Kansas City Royals: The case for trading Scott Alexander
Just how good was Alexander in 2017?
To further accentuate the great season Alexander had, advanced analytics loved him. The stat I love to focus on here is gmLI — or game-entering Leverage Index. It measures how intense the situations are when a reliever enters the game. Alexander’s gmLI in 2017 was 1.60, which is considerably higher than the league average of 1.00. This means that, on average, the Royals used him in higher leverage situations than normal. So if it seems like he was extremely reliable, that is because he was.
In fact, out of all pitchers in the MLB who had a gmLI at or above 1.60, are still on their rookie contract and pitched more than 60 innings, only one had a lower ERA than Alexander. That distinction is held by Corey Knebel, who notched 39 saves for the Milwaukee Brewers and was elected an All-Star.
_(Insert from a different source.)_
Simulation summary

rev-vdW-DF2 gives the (100) surface plane of monoclinic platinum gallium sulfide (PtGaS) [P2₁] (11.0 Å film) an EA of 5.16 eV. SOGGA predicts that a Ru-for-Rh substitution (Ru(Rh)) in CsCl-type RhMn (1 in 16) has a density of electronic states g(E) within roughly 0.4 eV on either side of the Fermi level of 0.785 states/eV per atom, a spin polarization near EF of 72.33 %, a total spin moment per cell of 63.59 μ_B and a maximum site-projected spin moment of 3.389 μ_B. AM05 predicts that a Tl-for-Al substitution (Tl(Al)) in 2H delafossite AlAgO₂ (1 in 8) (remark: doubtful: it includes the strain energy of another functional's geometry) has a substitutional energy of 7.87 eV. HISS gives the (001) surface of LiYF4 [I41/a] (10.7 Å film) an EA of 1.19 eV. PBEsol+DMFT gives rhombohedral lead ruthenium zirconium oxide (PbRu₂ZrO₆) [R3] a largest local d moment surviving at long times in the paramagnet of 0.745 μ_B and a largest instantaneous d-shell magnetic moment of 1.426 μ_B. GAM gives monoclinic scandium vanadium iron oxide (Sc₂VFeO₆) [P2₁/c] (remark: doubtful: it includes the strain energy of another functional's geometry) a formation energy of -2.18 eV atom⁻¹. HSE06 gives the (010) surface plane of monoclinic scandium zirconium antimonide (Sc₅ZrSb₆) [C2/m] (6.1 Å film) a vacuum work function of 3.96 eV. HSE06 gives tetragonal lutetium scandium niobium silicide (LuScNb₂Si₂) [P4mm] (remark: doubtful: it includes the strain energy of another functional's geometry) an excess enthalpy over a mechanical mixture of P4/nmm ScNbSi and P4/nmm LuNbSi of 4.616 meV per atom. PBEsol predicts that orthorhombic nickel palladium copper silicide (NiPdCu₄Si₂) [Cmmm] has a density of electronic states g(E) within roughly 0.4 eV on either side of the Fermi level of 0.345 states/eV per atom and an excess enthalpy over a mechanical mixture of I4/mmm NiCu₂Si and I4/mmm PdCu₂Si of 15.29 meV per atom. PBEsol predicts that a Sn-for-Cr substitution (Sn(Cr)) (site 1 of 2) in orthorhombic chromium carbide (Cr₃C₂) [Cmcm] (1 in 18) has a density of electronic states g(E) within roughly 0.4 eV on either side of the Fermi level of 0.744 states/eV per atom. SCAN+rVV10 predicts that the tetragonal SnBe₂SiP₄(100) surface [I-4] (10.5 Å film) has an ionization potential (IP) of 5.13 eV. LDA predicts that tetragonal intermetallic Fe₁₃CoIr₂ [P4/mmm] has a density of electronic states g(E) within roughly 0.4 eV on either side of the Fermi level of 1.003 states/eV per atom, a spin polarization near EF of 1.77 % and a maximum site-projected spin moment of 2.479 μ_B. PBEsol gives rhombohedral FeBiO₃ [R3c] a maximum site-projected spin moment of 3.389 μ_B. In the lab, FeBiO3 (R3c) shows an ordered moment of 4.11 μB (rhombohedrally distorted perovskite, single crystal, for Fe). r2SCAN+SOC predicts that neutral antisite Ti on the Zr sublattice (Ti(Zr)) in tetragonal ordered Zr₀.₅Ti₀.₅N [I4₁/amd] (32-atom cell, from the pure elements) has an E_f of 0.01 eV. WC predicts that the (11-20) surface of ZnIn4P4S [R3m] (4.1 Å film) has an EA of 3.59 eV. PBEsol predicts that Bi substituting for Te (site 2 of 2) in Ge6SSe3Te2 [P1] (1 in 8) (remark: doubtful: the cells may differ in a second way, such as a distortion that only some of them made, so their differences needn't come from the stated change) has a substitutional energy of 1.13 eV. HSE06 gives a Sn-for-vanadium substitution (Sn(V)) in cubic intermetallic V₃W₅ [Im-3m] (1 in 12) a density of electronic states g(E) within roughly 0.4 eV on either side of the Fermi level of 0.543 states/eV per atom. PET-OMat-S (machine-learned potential) predicts that monoclinic barium zinc aluminum germanide (BaZn₂AlGe) [C2] has a volume of 22.4 Å3/atom. MACE-MPA-0 (machine-learned potential) gives monoclinic intermetallic Mg₅HfAu₆ [C2/m] a VRH shear modulus G of 30.27 GPa, an E_Hill of 80.24 GPa, a VRH Poisson's ratio of 0.325, a polycrystalline longitudinal sound velocity of 3.242 km s⁻¹, an aggregate shear-wave velocity VS of 1.650 km s⁻¹ and a Debye temperature from elastic constants of 208.4 K. HSE06 predicts that orthorhombic cesium phosphide (Cs₂P₃) [Fmmm] has a theoretical density of 3.253 g/cm³, a mean NN distance of 2.750 angstrom, a unit cell dimension a of 9.521 angstrom, a b-axis length of 10.09 angstrom, a c-axis length of 15.25 angstrom and an average nearest-neighbor distance around P (CN = 2) of 2.142 angstrom. Experiment gives it a = 9.438, b = 9.972, c = 14.999 Å (diffraction, on the paper's own axes). vdW-DF-C09 gives monoclinic potassium gold cadmium sulfide (KAuCdS₂) [P2/c] a me* of 0.39 m₀. PBEsol gives a neutral Ba vacancy in BaMgS2O8 [R-3] (48-atom cell) a total spin moment per cell of 2 μ_B and a maximum site-projected spin moment of 0.099 μ_B. r2SCAN gives a freestanding sheet of Bi₂Sb₂TeSe₅ (remark: doubtful) an ionization potential (IP) of 5.79 eV. PBEsol gives a vanadium-for-Ta substitution (4-fold site) in orthorhombic ordered Ta₅Ge₂.₅Si₀.₅ [F222] (1 in 20) a density of electronic states g(E) within roughly 0.4 eV on either side of the Fermi level of 0.403 states/eV per atom. HSE06 predicts that the monoclinic intermetallic Au₄Cu₂Zn₃(001) surface [C2/m] (5.9 Å film) (remark: doubtful: it includes the strain energy of another functional's geometry) has a surface energy of 0.88 J/m². HSE06 predicts that a slab model of the (110) surface of manganese bismuth oxide (MnBiO₄) (about 8 Å thick (on the ordered crystal's own axes), with S for the outermost O) has a vacuum work function of 6.19 eV. PBEsol gives Zn4In4GaGe3 [P1] a volume of 19.6 Å3/atom. WC gives cubic lithium barium platinum oxide (LiBa₂PtO₆) [Fm-3m] a density of electronic states g(E) within roughly 0.4 eV on either side of the Fermi level of 0.726 states/eV per atom. r2SCAN+rVV10 gives Ni3Ge2 [R-3m] a density of electronic states g(E) within roughly 0.2 eV on either side of the Fermi level of 0.564 states/eV per atom. PBEsol predicts that a (010) film of Cs2Se (about 10 Å thick, with Tl for the outermost Cs) has an EA of 2.41 eV. MACE-MPA-0 (machine-learned potential) predicts that tetragonal intermetallic Ru₂Pt₂NiAl₅ [P4/mmm] has a volume of 13.6 Å3/atom. HSE06 predicts that a neutral Ni vacancy (V(Ni)) in hexagonal intermetallic Y₅NiPb₃ [P6₃/mcm] (36-atom cell, from the pure elements) (remark: doubtful: it includes the strain energy of another functional's geometry) has an E_f of 0.17 eV.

Another stat that will make your eyes pop is Alexander’s ground-ball percentage. This number is simply the percentage of all balls put in play that are hit on the ground. Out of everyone who pitched a mere two innings or more, he led the majors with a 73.8 percent ground-ball rate. This translates well to inducing double plays, which seems to be a common occurrence for him. In other words, Alexander posed a value nearly unmatched by any other reliever in 2017.
If a team needs someone, especially a lefty, to come out of the bullpen and get you out of danger, this could be one of the best options. These statistics, coupled with several years of team control, display why teams close to the top of the league may want to trade for a guy like Alexander.